Come on Bowser, show ‘em how it’s done.






9 responses to “You’re Not The Boss Of Me!”

  1. Alex avatar

    You brought up the big one… Assassins Creed. Argh! I think it must now be nearly a year since I completed that and I’m STILL p****d about the ending. BAD FORM.
    I know how you feel though, i remember getting to the end of Doom 3 only to be hideously disappointed. I love a good hard boss fight, one I can get stuck on at least 5 or 6 times.
    The irony of it is, the only last level I’ve been well and truly stuck on to the point I can’t do anything more; is the last level on Simpsons Hit and Run. How is that fair??

  2. Laura avatar

    Trying to defeat Raam in GOW very nearly made me cry! When his head finally popped I got one of the biggest gamegasms of my life!

    Stoopid weak Brumak!

    I do like the Halo buggy ending though. I’d better go and confess that in the “What’s your biggest gaming shame?” thread.

  3. Michael avatar

    I also liked the first Halo ending – it was different because it wasn’t a boss. Refreshing change; shame about facing off against an ape-bear with a hammer in H2 and rehashing the original in the third instalment.
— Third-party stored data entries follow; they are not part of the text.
DFT results

Q: What does r²SCAN with HSE06 band edges give for S on O's site in In2O(PO4) (P-1) (site 2i at 0.26 0.99 0.04)?
A: The unpaired-electron count n_unp at a net charge of +2 is 0.00, the unpaired-electron count n_unp at a net charge of +1 is 1 and the unpaired-electron count n_unp at a net charge of 0 is 0.00.

Q: What does r2SCAN meta-GGA give for the (10-10) 6H-perovskite Ru2YBa3O9 surface (outermost layer half a plane of Ba2Y2, subsurface O)?
A: The outward displacement of the outermost Ba atoms relative to the slab centre is -0.33 angstrom and the outward displacement of the outermost Y atoms relative to the slab centre is -0.13 angstrom.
Crystal  Symmetry  Functional  Remark  Result
MnCo3Zn intermetallic  Cmcm, No. 63  DFT-r2SCAN  -  elastic tensor component C11 305 GPa; elastic tensor component C12 141 GPa; elastic tensor component C13 29.8 GPa; elastic tensor component C22 194 GPa; elastic tensor component C23 143 GPa; elastic tensor component C33 313 GPa
La6Ge2AsS3  C2/m  r2SCAN+rVV10  -  elastic tensor component C11 155 GPa; elastic tensor component C12 27.6 GPa; elastic tensor component C13 27.6 GPa; elastic tensor component C22 127 GPa; elastic tensor component C23 64.0 GPa; elastic tensor component C33 121 GPa
InSiSe3  C2/m, No. 12  r2SCAN+rVV10  -  elastic tensor component C11 34.1 GPa; elastic tensor component C12 21.9 GPa; elastic tensor component C13 20.6 GPa; elastic tensor component C22 109 GPa; elastic tensor component C23 15.4 GPa; elastic tensor component C33 30.9 GPa
ZrTa2Nb intermetallic  P4/mmm, No. 123  DFT-r2SCAN  -  elastic tensor component C11 233 GPa; elastic tensor component C12 101 GPa; elastic tensor component C13 122 GPa; elastic tensor component C33 204 GPa; elastic tensor component C44 43.0 GPa; elastic tensor component C66 40.0 GPa
Hf2TiPd3 intermetallic  Cmmm, No. 65  DFT-r2SCAN  -  elastic tensor component C11 208 GPa; elastic tensor component C12 104 GPa; elastic tensor component C13 136 GPa; elastic tensor component C22 175 GPa; elastic tensor component C23 145 GPa; elastic tensor component C33 193 GPa
calcium silver aluminum silicide Ca3AgAl3Si2  P-62m, No. 189  DFT-r2SCAN  -  elastic tensor component C11 127 GPa; elastic tensor component C12 34.9 GPa; elastic tensor component C13 33.6 GPa; elastic tensor component C33 145 GPa; elastic tensor component C44 65.4 GPa
Ti4VZn5  Pmmm  DFT-r2SCAN  -  elastic tensor component C44 112 GPa; elastic tensor component C55 43.4 GPa; elastic tensor component C66 112 GPa
strontium vanadium oxide Sr2VO4  P21/c, No. 14  r2SCAN+U  -  elastic tensor component C44 33.7 GPa; elastic tensor component C55 39.7 GPa; elastic tensor component C66 39.4 GPa; elastic tensor component C15 -10.2 GPa; elastic tensor component C25 -1.0 GPa; elastic tensor component C35 2.7 GPa
CsY5S8  C2/m  r2SCAN+rVV10  -  elastic tensor component C46 6.5 GPa
K2SiAs2  Ibam  r2SCAN+rVV10  -  elastic tensor component C11 41.9 GPa; elastic tensor component C12 16.0 GPa; elastic tensor component C13 10.7 GPa; elastic tensor component C22 50.5 GPa; elastic tensor component C23 5.2 GPa; elastic tensor component C33 78.4 GPa
ordered Hf1.5Zr0.5Zn  P4/mmm, No. 123  DFT-r2SCAN  -  elastic tensor component C11 175 GPa; elastic tensor component C12 69.7 GPa; elastic tensor component C13 102 GPa; elastic tensor component C33 134 GPa; elastic tensor component C44 91.2 GPa; elastic tensor component C66 57.8 GPa
barium bismuth selenide Ba2Bi2Se5  P-3m1, No. 164  r2SCAN+rVV10  -  elastic tensor component C11 73.7 GPa; elastic tensor component C12 22.3 GPa; elastic tensor component C13 25.9 GPa; elastic tensor component C33 45.5 GPa; elastic tensor component C44 26.6 GPa; elastic tensor component C14 -13.7 GPa
lanthanum palladium sulfide La2PdS3  C2/c, No. 15  r2SCAN+rVV10  elastically unstable  elastic tensor component C44 22.4 GPa; elastic tensor component C55 33.3 GPa; elastic tensor component C66 1.8 GPa; elastic tensor component C15 20.4 GPa; elastic tensor component C25 8.0 GPa; elastic tensor component C35 -3.7 GPa
Ba2SmInTe5  Cmc21  r2SCAN+rVV10  -  elastic tensor component C44 14.3 GPa; elastic tensor component C55 29.9 GPa; elastic tensor component C66 19.1 GPa
SeS  P1, No. 1  r2SCAN+rVV10  -  elastic tensor component C44 14.5 GPa; elastic tensor component C55 17.9 GPa; elastic tensor component C66 6.0 GPa; elastic tensor component C14 6.3 GPa; elastic tensor component C15 -0.6 GPa; elastic tensor component C16 -0.7 GPa
ordered LaAu2Ga0.5Al1.5  P-4m2, No. 115  DFT-r2SCAN  -  elastic tensor component C11 164 GPa; elastic tensor component C12 54.8 GPa; elastic tensor component C13 86.0 GPa; elastic tensor component C33 146 GPa; elastic tensor component C44 47.4 GPa; elastic tensor component C66 29.5 GPa
scandium gallium silicide Sc2GaSi  P21/m, No. 11  DFT-r2SCAN  -  elastic tensor component C46 16.9 GPa
Pt2Ta9S6  P-62m  DFT-r2SCAN  -  elastic tensor component C11 198 GPa; elastic tensor component C12 119 GPa; elastic tensor component C13 104 GPa; elastic tensor component C33 228 GPa; elastic tensor component C44 69.0 GPa
Hf2IrAl3 intermetallic  R-3m, No. 166  DFT-r2SCAN  -  elastic tensor component C11 290 GPa; elastic tensor component C12 90.8 GPa; elastic tensor component C13 98.4 GPa; elastic tensor component C33 328 GPa; elastic tensor component C44 115 GPa; elastic tensor component C14 5.2 GPa
Na3OsO4(OH)2  P21/m, No. 11  DFT-r2SCAN  -  elastic tensor component C46 8.7 GPa
LaBO3  Cmcm  DFT-r2SCAN  -  elastic tensor component C44 85.3 GPa; elastic tensor component C55 75.1 GPa; elastic tensor component C66 61.9 GPa
Sr2SnO2Se2  C2/m, No. 12  DFT-r2SCAN  -  elastic tensor component C11 117 GPa; elastic tensor component C12 32.5 GPa; elastic tensor component C13 38.1 GPa; elastic tensor component C22 115 GPa; elastic tensor component C23 30.1 GPa; elastic tensor component C33 84.6 GPa
Sr2IrCuC  P4/mmm  DFT-r2SCAN  -  elastic tensor component C11 116 GPa; elastic tensor component C12 20.0 GPa; elastic tensor component C13 16.5 GPa; elastic tensor component C33 370 GPa; elastic tensor component C44 14.8 GPa; elastic tensor component C66 23.2 GPa
BaGeS2  Pmc21  r2SCAN+rVV10  -  elastic tensor component C44 23.0 GPa; elastic tensor component C55 31.8 GPa; elastic tensor component C66 36.8 GPa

    “Trying to defeat Raam in GOW very nearly made me cry! When his head finally popped I got one of the biggest gamegasms of my life!”

    Steady on, luv! Jeez…

  4. Tony avatar

    Gears 2 had the most disappointing finale ever.

    I’m so glad someone else has written about this. It was less a test of skill and more a test of “Can you hold down the trigger button for 20 seconds?”. I’m not even sure it was possible to miss the bloody thing.

  5.  avatar

    You can add Fable II to your list of end game non-bosses aswell

  6.  avatar

    ^^ Barry

  7. MrCuddleswick avatar

    Well…I think in fairness that if you’re looking at the mutated Brumak as not being enough of a challenge then you’re forgetting that you already had a nasty, difficult end-boss at the end of Act 4, and Act 5 is really just a bonus.

    They chose to end the game in a different way to normal, and that doesn’t bother me. If the rest of the game wasn’t challenging then it would be a problem, but (on Insane and maybe Hardcore) the rest of the game is pretty challenging so I don’t mind the break from the norm at the end.

  8. Andy Turner avatar
    Andy Turner

    I was a little underwhelmed by the Brumak especially in comparison to Raam and even the previous bosses I’d fought in Gears 2

    Maybe this new campaign DLC there’s been talk of will offer more of a challenge.

  9. Power Up avatar
    Power Up

    Anomynous is right. The Gears 2 final Brumak was a little too easy to beat but the biggest anti-climax to any game I can think of in recent history has to be Fable 2. So you finally come against the man that killed your sister, left you for dead and the reason you were in that Spire all that time torturing your fellow man and what kind of boss fight do you get? None-whatsoever! He just stood there and one bullet sent him into the section of hell reserved for poor villains.